Florence was born in 1868 into a wealthy family in Pennsylvania. As a child, she played the piano very well and showed an interest in singing, but her father refused to give her money to go to music school. Disappointed that her parents didn’t want to support her desire to study music, Florence left home and married a much older man, Dr. Frank Thornton Jenkins. She caught syphilis from him, and the pair separated soon after.
After the divorce, Florence supported herself by working as a piano teacher. In 1900, she moved to New York where she started to sing. When her father died in 1909, Florence inherited a huge fortune. She was finally able to pursue a singing career. Around the same time, she met St. Clair Bayfield, a British actor who became her partner and her manager.

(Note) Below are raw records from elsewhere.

Relaxed structures from a DFT study of one added water molecule (whole or as two hydroxyls) in amorphous InGaZnO4

They can include metastable forms and reference structures, such as a clean host or a free molecule. Learned potentials proposed many of the starting structures, and made any amorphous part.

A periodic cell (Ga24H2In24O97Zn24), relaxed in r2SCAN:
171
Lattice="12.855 0 0 0 12.855 0 0 0 12.855" pbc="T T T"
O 5.729 7.206 0.248
O 11.221 8.644 0.296
O 8.553 7.408 0.485
Ga 5.806 0.946 0.658
In 3.592 8.162 0.791
Zn 4.547 10.996 0.794
O 0.771 3.523 0.995
In 7.863 11.474 0.965
O 3.774 1.375 1.129
O 0.233 11.029 1.084
In 5.128 5.329 1.185
O 1.579 8.423 1.192
Zn 11.252 10.437 1.181
Zn 7.983 3.366 1.295
Ga 6.878 8.328 1.338
Ga 10.151 1.049 1.473
Zn 10.229 7.208 1.468
Zn 2.403 2.719 1.649
In 11.689 4.079 1.57
O 11.737 6.104 1.749
O 2.728 11.43 1.69
O 9.87 2.869 1.788
O 5.129 9.345 1.849
O 6.714 1.951 1.948
O 5.934 12.152 1.939
Zn 0.423 7.14 1.996
O 6.77 4.606 2.142
O 3.902 6.639 2.234
Zn 0.428 12.589 2.228
O 8.916 12.826 2.369
O 11.589 0.551 2.473
O 7.73 9.897 2.485
O 3.808 3.975 2.562
In 1.572 9.96 2.698
In 3.405 0.233 2.872
O 1.496 1.238 2.877
O 6.696 7.278 2.935
O 10.539 10.533 3.042
O 9.978 7.833 3.292
Zn 7.41 0.708 3.386
In 5.689 3.097 3.474
Ga 3.259 5.443 3.525
O 1.458 5.952 3.539
In 5.881 10.711 3.493
O 12.039 3.773 3.625
O 9.124 4.928 3.582
O 0.386 8.358 3.599
Ga 9.113 9.404 3.591
Ga 7.374 5.708 3.693
Zn 4.877 7.857 3.686
Zn 10.395 12.498 3.834
O 3 8.981 3.891
Zn 9.707 3.084 4.005
O 0.332 11.222 4.004
O 4.52 1.521 4.092
Zn 11.884 9.564 4.101
In 0.032 1.924 4.336
O 4.075 11.674 4.347
O 7.767 2.381 4.423
O 5.945 4.82 4.62
Ga 0.277 4.933 4.582
Ga 1.863 7.647 4.581
In 10.247 6.308 4.692
O 10.768 1.617 4.802
O 6.731 12.335 4.802
O 3.625 6.635 4.901
O 5.659 9.228 4.927
O 1.313 3.598 5.306
O 8.082 6.656 5.343
O 8.622 9.62 5.349
O 12.17 6.201 5.449
Zn 3.558 10.105 5.395
O 9.755 11.999 5.641
In 4.905 0.274 5.707
O 0.788 0.649 5.779
O 11.282 8.973 5.816
Ga 0.564 11.694 5.814
Zn 7.903 11.397 5.949
In 7.09 8.366 6.207
In 7.523 2.423 6.45
O 1.628 7.857 6.39
Zn 5.481 4.946 6.485
O 10.02 4.954 6.501
Ga 10.45 10.459 6.457
O 2.006 10.816 6.458
Zn 10.637 0.819 6.593
O 5.524 2.026 6.745
Ga 8.435 5.702 6.932
Zn 12.562 7.978 6.888
Ga 2.1 3.914 6.993
O 11.944 11.556 7.008
O 3.659 4.902 7.111
In 3.594 7.008 7.117
O 3.952 9.136 7.09
O 7.232 4.339 7.234
O 5.768 6.921 7.247
O 8.815 1.142 7.4
Zn 11.676 5.192 7.451
O 7.13 10.311 7.498
Zn 0.841 1.218 7.64
O 4.437 12.373 7.592
O 0.776 4.984 7.699
Ga 2.095 9.454 7.747
O 11.839 1.839 7.782
O 2.462 2.303 7.814
O 8.344 7.223 8.011
O 9.897 10.13 8.214
O 11.698 6.976 8.344
In 5.092 10.466 8.287
O 0.383 9.285 8.388
In 4.45 1.976 8.516
H 7.723 4.17 8.636
O 2.48 7.565 8.926
Zn 6.612 7.081 9.037
Zn 2.891 12.292 8.969
O 0.997 12.599 9.002
In 10.011 7.981 9.099
Ga 8.216 10.629 9.09
In 12.051 10.773 9.065
Ga 8.582 1.074 9.204
O 3.12 10.375 9.222
Ga 11.505 2.635 9.354
In 0.908 6.241 9.354
O 6.866 1.6 9.547
O 11.567 4.472 9.499
H 8.87 3.505 9.576
O 8.146 4.177 9.554
O 4.726 3.682 9.673
O 6.379 11.101 9.891
O 8.954 12.236 9.941
O 9.799 2.225 10.005
O 3.961 0.646 10.091
O 5.295 8.278 10.127
O 8.283 9.098 10.173
O 11.064 9.248 10.495
O 12.718 2 10.637
O 1.827 4.772 10.601
O 6.648 5.968 10.649
In 2.889 8.84 10.616
Ga 0.448 0.261 10.685
O 11.74 12.098 10.671
In 6.05 0.139 10.829
In 6.474 3.595 10.917
O 9.765 6.676 10.899
Ga 3.458 3.979 10.972
Ga 11.21 5.567 10.962
O 12.663 6.755 11.136
Zn 6.422 9.492 11.081
Ga 5.106 6.733 11.387
O 0.946 9.658 11.378
Ga 10.089 12.368 11.472
Ga 12.37 8.537 11.635
O 2.604 2.571 11.824
In 0.667 3.521 11.8
O 3.341 7.181 11.779
Zn 9.793 2.872 11.897
Zn 8.204 5.995 11.903
O 1.734 12.642 11.939
Ga 3.386 0.899 12.026
O 5.552 2.058 11.995
In 9.347 8.977 12.016
O 4.717 4.843 12.072
O 11.336 4.159 12.226
O 8.184 3.98 12.286
O 3.361 9.969 12.397
O 4.716 12.458 12.398
O 7.373 0.138 12.522
O 10.249 1.041 12.501
Ga 1.684 10.872 12.69
O 7.26 9.668 12.765
O 9.773 11.042 12.757

A periodic cell (Ga24H2In24O97Zn24), relaxed in HSE06:
171
Lattice="12.855 0 0 0 12.855 0 0 0 12.855" pbc="T T T"
O 5.736 7.21 0.252
O 11.214 8.65 0.279
O 8.562 7.415 0.47
Ga 5.795 0.94 0.657
In 3.597 8.168 0.789
Zn 4.517 11.013 0.812
O 0.764 3.497 0.975
In 7.854 11.471 0.965
O 3.769 1.361 1.142
O 0.243 11.017 1.089
In 5.14 5.349 1.192
O 1.599 8.42 1.212
Zn 11.255 10.443 1.173
Zn 7.974 3.358 1.288
Ga 6.881 8.331 1.338
Ga 10.145 1.038 1.458
Zn 10.241 7.213 1.468
In 11.702 4.076 1.554
Zn 2.4 2.715 1.658
O 11.752 6.095 1.701
O 2.719 11.447 1.728
O 9.88 2.861 1.771
O 5.123 9.342 1.851
O 5.932 12.137 1.936
O 6.698 1.948 1.95
Zn 0.437 7.13 2.008
O 6.761 4.597 2.139
O 3.903 6.642 2.222
Zn 0.433 12.576 2.256
O 11.569 0.497 2.437
O 8.904 12.826 2.358
O 7.729 9.892 2.486
O 3.807 3.984 2.572
In 1.584 9.953 2.699
In 3.402 0.245 2.895
O 1.496 1.241 2.9
O 6.694 7.263 2.922
O 10.538 10.505 3.038
O 9.964 7.808 3.3
Zn 7.4 0.705 3.384
In 5.676 3.096 3.46
Ga 3.264 5.459 3.518
In 5.878 10.711 3.49
O 12.075 3.766 3.595
O 9.114 4.921 3.599
O 1.466 5.956 3.551
O 0.4 8.358 3.599
Ga 9.112 9.386 3.589
Ga 7.37 5.7 3.692
Zn 4.877 7.87 3.677
Zn 10.393 12.478 3.816
O 2.998 8.989 3.902
Zn 9.692 3.066 3.986
O 0.343 11.212 4.011
O 4.535 1.52 4.107
Zn 11.896 9.56 4.103
O 4.089 11.684 4.349
In 0.053 1.942 4.356
O 7.761 2.37 4.435
O 5.949 4.801 4.612
Ga 0.272 4.937 4.571
Ga 1.871 7.654 4.587
In 10.228 6.295 4.706
O 10.793 1.624 4.777
O 6.731 12.323 4.801
O 3.632 6.641 4.895
O 5.673 9.233 4.919
O 1.293 3.612 5.328
O 8.065 6.657 5.349
O 8.621 9.608 5.343
O 12.15 6.187 5.432
Zn 3.554 10.12 5.4
O 9.764 12 5.641
In 4.922 0.264 5.711
O 0.781 0.645 5.779
O 11.294 8.993 5.819
Ga 0.564 11.693 5.82
Zn 7.91 11.381 5.935
In 7.087 8.369 6.199
In 7.493 2.438 6.449
O 1.634 7.859 6.393
Zn 5.482 4.992 6.468
O 10.011 4.985 6.514
Ga 10.462 10.47 6.461
O 2.002 10.813 6.46
Zn 10.612 0.867 6.574
O 5.525 1.984 6.789
Ga 8.422 5.712 6.939
Zn 12.568 8.004 6.908
Ga 2.097 3.943 6.999
O 11.956 11.542 7.019
O 3.657 4.929 7.106
In 3.588 7.026 7.12
O 3.955 9.141 7.097
O 7.224 4.345 7.23
O 5.762 6.94 7.24
O 8.8 1.183 7.399
Zn 11.676 5.225 7.461
O 7.136 10.301 7.502
Zn 0.839 1.227 7.636
O 4.432 12.325 7.561
O 0.786 5.015 7.717
O 11.836 1.848 7.776
O 2.457 2.332 7.811
Ga 2.106 9.467 7.755
O 8.335 7.225 8.022
O 9.9 10.131 8.211
O 11.685 7.002 8.346
In 5.103 10.463 8.284
O 0.402 9.301 8.403
In 4.419 2.01 8.527
H 7.71 4.161 8.633
O 2.486 7.565 8.94
Zn 6.603 7.078 9.041
Zn 2.91 12.283 8.957
O 1.025 12.622 8.995
In 10 7.972 9.108
Ga 8.223 10.63 9.088
In 12.029 10.754 9.056
Ga 8.585 1.082 9.202
O 3.14 10.364 9.23
Ga 11.504 2.637 9.348
In 0.94 6.232 9.375
O 8.124 4.158 9.548
O 11.573 4.469 9.487
O 6.881 1.596 9.584
H 8.855 3.502 9.572
O 4.72 3.683 9.7
O 6.384 11.109 9.883
O 8.964 12.242 9.926
O 9.8 2.238 9.992
O 3.975 0.651 10.074
O 5.317 8.27 10.141
O 8.3 9.113 10.184
O 11.057 9.243 10.487
O 12.712 1.99 10.631
O 1.829 4.766 10.633
In 2.881 8.848 10.625
O 11.746 12.088 10.649
Ga 0.452 0.254 10.667
O 6.638 5.951 10.654
In 6.044 0.142 10.832
In 6.473 3.579 10.923
Ga 11.222 5.558 10.948
O 9.774 6.656 10.884
Ga 3.463 3.98 11.008
O 12.665 6.754 11.115
Zn 6.437 9.506 11.075
Ga 5.115 6.739 11.396
O 0.945 9.635 11.388
Ga 10.097 12.359 11.458
Ga 12.359 8.529 11.619
O 2.605 2.557 11.82
In 0.668 3.494 11.792
O 3.357 7.206 11.781
Zn 9.799 2.87 11.887
Zn 8.21 5.989 11.888
O 1.728 12.631 11.928
Ga 3.382 0.89 12.024
O 5.545 2.06 12.004
In 9.344 8.986 12.024
O 4.707 4.855 12.097
O 11.348 4.152 12.21
O 8.179 3.968 12.28
O 3.341 9.978 12.412
O 4.705 12.461 12.389
O 7.346 0.122 12.529
O 10.227 1.029 12.488
Ga 1.665 10.864 12.684
O 9.768 11.044 12.747
O 7.265 9.671 12.772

Besides the fact that Florence had neither a sense of rhythm nor the ability to carry a tune and reach the upper registers in pitch, she vigorously undertook a professional career. She regularly performed in front of the members of the social club Verdi, which she herself founded. Although her singing was awful, the members of the club greeted her with enthusiasm. She gave performances for decades, but no serious music critics reviewed these performances.
When performing, Florence would wear amusing costumes which she personally designed. The most famous of these costumes was an elaborate confection of tulle and tinsel with huge golden wings attached.
It seemed that Florence never doubted her excellence. She performed the toughest arias and specialized in the works of Verdi, Brahms, and Mozart. She even published a professional audio record which received terrible reviews from the critics. However, this did not stop Florence from giving her first truly public recital in 1944. For this purpose, she rented the Carnegie Hall, New York’s most prestigious concert venue.
The concert was public, and anyone who wished to listen to her could buy a ticket. The interest was enormous. Three thousand tickets were quickly sold, and more than two thousand ticket seekers were turned down. This was the fastest sold-out concert in the hall’s history. The hall was filled to capacity. Among the guests, there were some famous faces including Cole Porter, Lily Pons, Gian Carlo Menotti, and Kitty Carlisle.
Although Florence was pleased with her performance, the full r`eality of the evening began to sink in when she read the reviews the next day. The reviewers ridiculed her performance. Florence was crushed. The next day she had a heart attack, and one month later she died.
A movie that celebrates Florence’s life was released last year. Meryl Streep portrays Florence and has been nominated for Best Actress in a Leading Role at the 2017 Oscars for her performance.